Original poster: Terry Fritz <teslalist-at-twfpowerelectronics-dot-com>

I think what we really need is "new independent" data...  The 220k + 1 
pF/foot thing is "six years" old now!!!  It is just a first stab at a very 
averaged out streamer impedance that was nice to help computer models 
work...  In those days, computer modeling of Tesla coil operation was 
considered as a joke :o))))  Now, we can't live without 
it!!  Hehehe!!  That one we did win ;-))

But there are others now that have some very nice equipment to work with 
that can make "brand new" data!!!

Cheers,

         Terry


At 10:12 AM 10/4/2004, you wrote:
>Steve Connor wrote:
> > So I don't see how a model that says
> > "X ohms per foot" can be correct.
>
>I agree - we'd expect the effective load resistance to
>fall as the streamers grow.
>
>Here's a different standard to use for load impedance.
>
>This is based on the idea that a properly working
>coil (whatever its dimensions) should be loaded down to
>some low value of Q factor by the streamer load.
>
>If we specify a desired loaded Q factor, we can give
>the load resistance in terms of the characteristic
>impedance of the resonator, ie
>
>   Rl = load resistance = Ql * Zo
>
>where Ql is the loaded Q, and Zo = sqrt( L/C), with L and
>C being the equivalent reactances for the resonator.
>
>If Ql falls down to as low as around 6 as a result of
>streamer growth, the loading is such that the remaining
>stored energy of the resonator is dumped into the load
>in only around one more cycle.  Therefore we might conclude
>that 6 is about the lowest it will ever go.
>
>Thus it would make sense to test TC models with a load
>resistance of 6 * Zo to exercise the case of maximum
>streamer loading.  (Whether that degree of loading is
>actually achieved in the real coil depends of course on
>lots of factors such as toroid size, bang energy, BPS, ...)
>
>So much for the resistance, what about a parallel
>capacitance to represent the charge stored in the streamers?
>
>Perhaps the simplest way to estimate a load capacitance
>is to assume that the streamers reduce the resonant
>frequency by some percentage.   A nominal value for
>heavy loading might be, say, 10% reduction of frequency
>which would be achieved by around 25% increase in the
>total effective capacitance.
>
>As a worked example, my CW coil has L = 84mH and C = 55pF
>so Zo = sqrt(84e-3/55e-12) = 40k ohms.  A heavy streamer
>loading would therefore load the thing to around 6 * 40k,
>or 240k ohms.   The parallel load capacitance would be
>around 0.25 * 55pF = 14pF.
>
>Using this rule of thumb is sure to give you a reasonably
>realistic load model appropriate to the size of the system.
>
>If we apply this recipe to one of Terry's coils [tfltr45],
>we have L=70mH, C=40pF, so Zo=42k.
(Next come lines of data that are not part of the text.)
Calculated properties

Q: What does r²SCAN+rVV10 give for Sb2SiS5 in No. 2?
A: The V/N is 27.1 A^3/atom.

Q: What does r²SCAN+rVV10 give for Ho2(SO4)3 in No. 5 (remark: 4f levels left out)?
A: The calculated smallest valence-to-conduction band separation at the same k-point is 5.40 eV.

Q: What does r2SCAN give for Fe2Al5Ge3 in Pmma?
A: The E_form is -0.09 eV/atom.

Task: estimate the r²SCAN+rVV10 result for Ni2Sb2Te5 in No. 187.
Answer: largest atomic magnetic moment 0.91 μB, spontaneous magnetization 0.00 T, magnitude of the spin polarization at the Fermi level 0.00 % and energy advantage of parallel spin alignment over the best alternative arrangement -72 meV per magnetic atom

Q: What does r²SCAN+U give for BaTmFe2O5 in No. 51?
A: The B_0 is 145 GPa.

Q: What does HSE06 give for Na2CdZrO4 in P2/c?
A: The V/N is 12.8 A^3/atom.

Q: What does r²SCAN+DMFT at 600 K with a fixed double counting give for YThCrCoSi4 in Pmmn (double counting: fixed, bands: r2scan, kelvin: 600)?
A: The magnetic-ion PDOS normalized to the total DOS at the poorer DMFT gap edge (0 when the gap is absent or determined by a wide band) is 0.00 %.

Q: What does r²SCAN+rVV10 give for rucklidgeite (PbBi2Te4) in R-3m?
A: The V/N is 34.6 A^3/atom.

Task: estimate the r2SCAN result for SrSc2TiS6 in No. 19.
Answer: magnetization M 0.00 μB/atom

Q: What does r²SCAN+rVV10 give for Bi4Fe2O9 in No. 5?
A: The V/N is 15.7 A^3/atom.

Q: What does r²SCAN+rVV10 give for the (010) surface of SmTaON2 in Pnma (remark: perhaps lowered by a distortion)?
A: The surface formation energy is 1.81 J m⁻².

Q: What does r²SCAN+DMFT at 600 K with U = 5 eV and a fixed double counting give for Co3Ni4 in I4/mmm (u: 5.0, double counting: fixed, bands: r2scan, kelvin: 600)?
A: The magnetic-ion PDOS normalized to the total DOS at the poorer DMFT gap edge (0 when the gap is absent or determined by a wide band) is 0.00 %.

Q: What does r2SCAN give for the (010) surface of Y2SbTe2 in Ibam?
A: The surface formation energy is 0.45 J m⁻².

Task: estimate the r2SCAN result for Ni2GaAs in No. 31.
Answer: magnetization M 0.00 μB/atom

Q: What does r²SCAN+rVV10 give for Mo25Te8 in No. 87 (NM calculation)?
A: The density ρ is 8.78 g/cc, the atomisation energy per atom is 5.09 eV/atom and the total DOS at the Fermi energy is 0.721 per eV per atom.

Task: estimate the r²SCAN+U result for NiFeO2(OH)2 in No. 9.
Answer: magnetization M 0.12 μB/atom

Task: estimate the r2SCAN result for LaZrO2 in No. 143 (remark: the magnetic order is undecided).
Answer: largest atomic magnetic moment 0.05 μB, spontaneous magnetization 0.01 T and magnitude of the spin polarization at the Fermi level 4 %

Task: estimate the r²SCAN+U+rVV10 result for CoMo2F12 in No. 2.
Answer: V/N 12.9 A^3/atom

Q: What does G0W0 with the Wannier-Mott model (from r²SCAN) give for CaHg3As6O18Br2 in No. 1 (remark: with the binding by the Wannier-Mott model)?
A: The calculated E_g^opt (G0W0+BSE) is 3.51 eV.

Task: estimate the r²SCAN+rVV10 result for TlHg3O2F3 in No. 186.
Answer: V/N 16.3 A^3/atom

Task: estimate the r2SCAN result for Y2PtZrO6 in C2/m.
Answer: E_form -3.14 eV/atom

Task: estimate the r2SCAN result for Na2LiTi3H3F18 in No. 1.
Answer: density ρ 2.50 g/cc and atomisation energy per atom 4.59 eV/atom

Task: estimate the r²SCAN+rVV10 result for Fe4VSe5 in No. 11.
Answer: density ρ 5.45 g/cc, formation energy with respect to competing phases 53 meV per atom, atomisation energy per atom 4.29 eV/atom and total DOS at the Fermi energy 0.20 per eV per atom

Q: What does r2SCAN give for SrGaO in No. 12?
A: The density ρ is 5.08 g/cc, the formation energy with respect to competing phases is 111 meV per atom, the atomisation energy per atom is 4.38 eV/atom and the total DOS at the Fermi energy is 0.13 per eV per atom.

Q: What does r²SCAN+U give for ZnMnO2 in No. 8?
A: The density ρ is 5.04 g/cc.

Q: What does r²SCAN+rVV10 give for Mg4Fe9Cu2Cd3Al10 in No. 47?
A: The E_form is -0.16 eV/atom.

Task: estimate the r2SCAN result for CaSc3O5 in Cmcm.
Answer: shear modulus G 90 GPa and tensile modulus 228 GPa

Task: estimate the HSE06 result for Mn2GeWO6 in No. 14.
Answer: largest atomic magnetic moment 4.16 μB, spontaneous magnetization 0.90 T and energy advantage of parallel spin alignment over the best alternative arrangement 8 meV per magnetic atom

Q: What does r2SCAN give for Ba3Cd2Sc2As2O5 in No. 139?
A: The shear modulus G is 50 GPa and the tensile modulus is 124 GPa.

Q: What does PBEsol+DMFT at 600 K with a fixed double counting give for NbGa4 in No. 229 (double counting: fixed, bands: pbesol, kelvin: 600)?
A: The magnetic-ion PDOS normalized to the total DOS at the poorer DMFT gap edge (0 when the gap is absent or determined by a wide band) is 0.00 %.

Task: estimate the PBEsol result for SrSn2Sb2As4 in No. 164.
Answer: B_0 50 GPa

Task: estimate the r2SCAN result for Cr2Mn3H5 in No. 164.
Answer: shear modulus G 102 GPa and tensile modulus 238 GPa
{"formula": "Sn2CrMoS8", "sg": "P3m1, No. 156", "xc": "r2SCAN+rVV10", "remark": "not the ground state", "formation energy from the elements [eV/atom]": -0.5}
{"formula": "scheelite-type calcium wolframate", "case": "under biaxial strain of +0.75% in the (001) plane", "xc": "DFT-LDA", "strain energy per atom [meV atom⁻¹]": 0.732, "mean in-plane stress (negative in compression) [GPa]": 1.567}
{"formula": "Li2ScGaS4", "sg": "I-4, No. 82", "xc": "r2SCAN meta-GGA", "cell volume per atom [Å3/atom]": 22}
{"formula": "Ni2GaSi", "sg": "P63/mmc, No. 194", "xc": "DFT (PBEsol)", "B0 [GPa]": 176}
{"formula": "CsScO2", "sg": "P63/mmc", "case": "on the lattice of CsLuO2", "xc": "HSE06 hybrid DFT", "remark": "without LO-TO splitting", "top zone-centre optical mode [cm^-1]": 534}
{"formula": "Pd3Ni3Cu2AuIn3", "sg": "P-1, No. 2", "xc": "SevenNet-0 (machine-learned potential)", "remark": "doubtful: it relaxed to a cell whose proportions differ from the given one's by over 8%", "cell volume per atom [Å3/atom]": 15}
{"formula": "Ta6CN5", "sg": "Amm2, No. 38", "xc": "r2SCAN meta-GGA", "density of states N(E) averaged over approximately EF ± 0.4 eV [states/eV per atom]": 0.125}
{"formula": "A15 V3Au", "case": "under biaxial strain of +1.6% in the (110) plane", "xc": "DFT (PBEsol)", "remark": "without LO-TO splitting", "top zone-centre optical mode [cm^-1]": 237}
{"formula": "MgZnO2", "sg": "P4/mmm, No. 123", "case": "uniaxial strain ∥ [110]: +1%", "xc": "HSE06 hybrid DFT", "theoretical energy gap [eV]": 3.4, "experimental value": "Mg0.5Zn0.5O (alloy): band gap = 4.5 eV (film)"}
{"formula": "GaAl3AsSb3", "sg": "R3m, No. 160", "case": "uniaxial strain ∥ [1-100]: +3%", "xc": "DFT (PBEsol)", "remark": "without LO-TO splitting", "top zone-centre optical mode [cm^-1]": 346}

Then the load model is
>252k || 10pF.
>
>A figure of 1pF per foot of streamer is a reasonable order
>of magnitude for an estimate of charge storage.  Terry might
>expect a couple of 5 foot streamers.

The 220K seems pretty stable, but the 1 or 2 or 3... pF per foot has always 
been pretty unstable...

Cheers,

         Terry


>--
>Paul Nicholson
>--